British army makes 4,480 soldiers redundant
LONDON: More than 4,000 British soldiers have been handed redundancy notices as the army carries out its plan to reduce personnel numbers to 82,000 by 2018 from more than 100,000 three years ago.
In the biggest single cut to the size of the army, 4,480 soldiers have been made redundant. In the third of what officials described as “across-the-board salami slices”, the Ministry of Defence said 84 per cent of those affected had applied for redundancy.
No personnel preparing for, serving on, or recovering from deployments lost their jobs unless they applied for redundancy.
Personnel with serious injuries sustained on operations were also exempt from the cuts. However, officials say those in these categories could be made redundant in the final round of cuts next year.
Those who applied for voluntary redundancy will leave on or before 17 December, and those who did not will leave on or before 17 June 2014.
There will be no new reductions in the army as a result of the latest spending review, due to be announced by the Chancellor of the Exchequer George Osborne on 26 June. The defence secretary, Philip Hammond, has already negotiated a 1 per cent increase in the defence equipment programme, but is having to find a 5 per cent cut in his overall budget for 2015-16.
Danny Alexander, the chief secretary to the Treasury, showed little sympathy for the army when he said last week it had “more horses than tanks”. The army has been getting rid of many of its tanks, now seen as less relevant in modern warfare.
Defence chiefs hope the number of reservists will double to 30,000 by 2018, but whether they attain this objective will depend to a great extent on the attitude of employers.
The army says it will continue to attract new recruits – some 10,000 soldiers and officers this year – to keep a balanced rank structure and age range.
General Sir Peter Wall, the head of the army, said the redundancies were “a difficult but essential step towards our army 2020 structure. We owe our sincere gratitude to those leaving the army for their service over such a demanding period of operations.”

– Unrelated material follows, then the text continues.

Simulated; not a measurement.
{"formula": "Ca2ZrIr4Ge3", "space_group": "P-4m2", "property": "electric field gradients and quadrupole couplings", "method": {"name": "r²SCAN", "program": "our DFT code", "known_error": "In our tests on 74 crystals, 83 quadrupole couplings of various elements lay typically 10% from the measured ones, and within 25% four times in five, though small ones can be far off."}, "notes": ["The gradients are for atoms at rest. Vzz is the tensor's principal value of largest size. A coupling is the size of eQVzz/h, for the isotope's tabulated quadrupole moment Q (Stone, IAEA, INDC(NDS)-0833, 2021). A site's number counts its element's sites in the structure's order. The gradients are calculated with harder PAW data than usual, which can change the gradients at elements other than Ir by about a tenth.", "Spin–orbit coupling is left out, which can move the gradients at and beside Ir. In our tests it moved some heavy elements' by next to nothing, and Bi's in Bi₂Se₃ by over half."], "caution": "Some of these results are doubtful; see the notes after them.", "structure": {"cell": {"a": 4.155, "c": 10.865}, "sites": [["Ca", "2g", 0, 0.5, 0.2692], ["Zr", "1a", 0, 0, 0], ["Ir", "1c", 0.5, 0.5, 0.5], ["Ir", "1d", 0, 0, 0.5], ["Ir", "2g", 0, 0.5, 0.8534], ["Ge", "1b", 0.5, 0.5, 0], ["Ge", "2g", 0, 0.5, 0.6238]], "relaxed_in": "r²SCAN", "starting_structure": "a calculated one from the Alexandria database"}, "values": {"sites": {"Ca": {"Vzz_1e21_V_per_m2": 0.59, "asymmetry": 0.4, "isotope": "43Ca", "quadrupole_coupling_size_MHz": 0.579, "highest_NQR_line_MHz": 0.122}, "Zr": {"Vzz_1e21_V_per_m2": 1.77, "asymmetry": 0.0, "isotope": "91Zr", "quadrupole_coupling_size_MHz": 7.54, "highest_NQR_line_MHz": 2.26}, "Ge1": {"Vzz_1e21_V_per_m2": 1.36, "asymmetry": 0.0, "isotope": "73Ge", "quadrupole_coupling_size_MHz": 6.45, "highest_NQR_line_MHz": 1.07}, "Ge2": {"Vzz_1e21_V_per_m2": -5.48, "asymmetry": 0.09, "isotope": "73Ge", "quadrupole_coupling_size_MHz": 26.0, "highest_NQR_line_MHz": 4.33}}}, "ground_state": {"method": "r²SCAN", "program": "our DFT code", "energy_above_hull_meV_per_atom": 25, "magnetic_order": "none"}, "notes_on_the_results": {"notes": ["By Löwdin's projections, Ir1's d orbitals hold 8.13 electrons, and dxy + dx²−y² − (dxz + dyz)/2 − dz² is −0.23, with z along the axis of Vzz; Ir2's d orbitals hold 8.12 electrons, and dxy + dx²−y² − (dxz + dyz)/2 − dz² is −0.20, with z along the axis of Vzz; Ir3's d orbitals hold 8.14 electrons, and dxy + dx²−y² − (dxz + dyz)/2 − dz² is −0.06, with z along the axis of Vzz. These counts move charge from anions to cations, so they compare only between sites with like neighbours, and to about 0.03 electron. A positive imbalance makes Vzz more positive, but uneven p orbitals, which aren't counted, often outweigh it.", "The gradient at Ir1, Ir2 and Ir3 is less sure than the known error says. In our repeats of gradients over 0.3 × 10²¹ V/m² that passed our other checks, our DFT code's and VASP's sizes differed by over a quarter at 17 of 48 sites of Ni and 12 of 44 of Ir, against 4% of all others.", "At Ca, Zr, Ge1 and Ge2, a coarser mesh of k-points may change the gradient by up to a quarter, or by 0.04 × 10²¹ V/m² where it is small."]}, "run_times": {"this_property": ["Our DFT code, r²SCAN single point with electric field gradients (10 atoms, 2,000 k-points, 800 eV cutoff): 1.9 min on 16 vCPUs (AMD EPYC).", "Our DFT code, r²SCAN single point with electric field gradients (10 atoms, 968 k-points, 800 eV cutoff): 3.5 min on 4 vCPUs (AMD EPYC).", "Our DFT code, r²SCAN single point (10 atoms, 432 k-points): 33 s on 4 vCPUs (AMD EPYC).", "Together these used 46 vCPU-minutes."]}}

Wall warned last week that gaps between military resources and planned capabilities caused by spending cuts “could become quite dangerous, quite quickly”.
Hammond said: “Although smaller, our armed forces will be more flexible and agile to reflect the challenges of the future, with the protection and equipment they need. They will continue to be the bedrock of our society and provide extremely rewarding and exciting careers for future recruits.”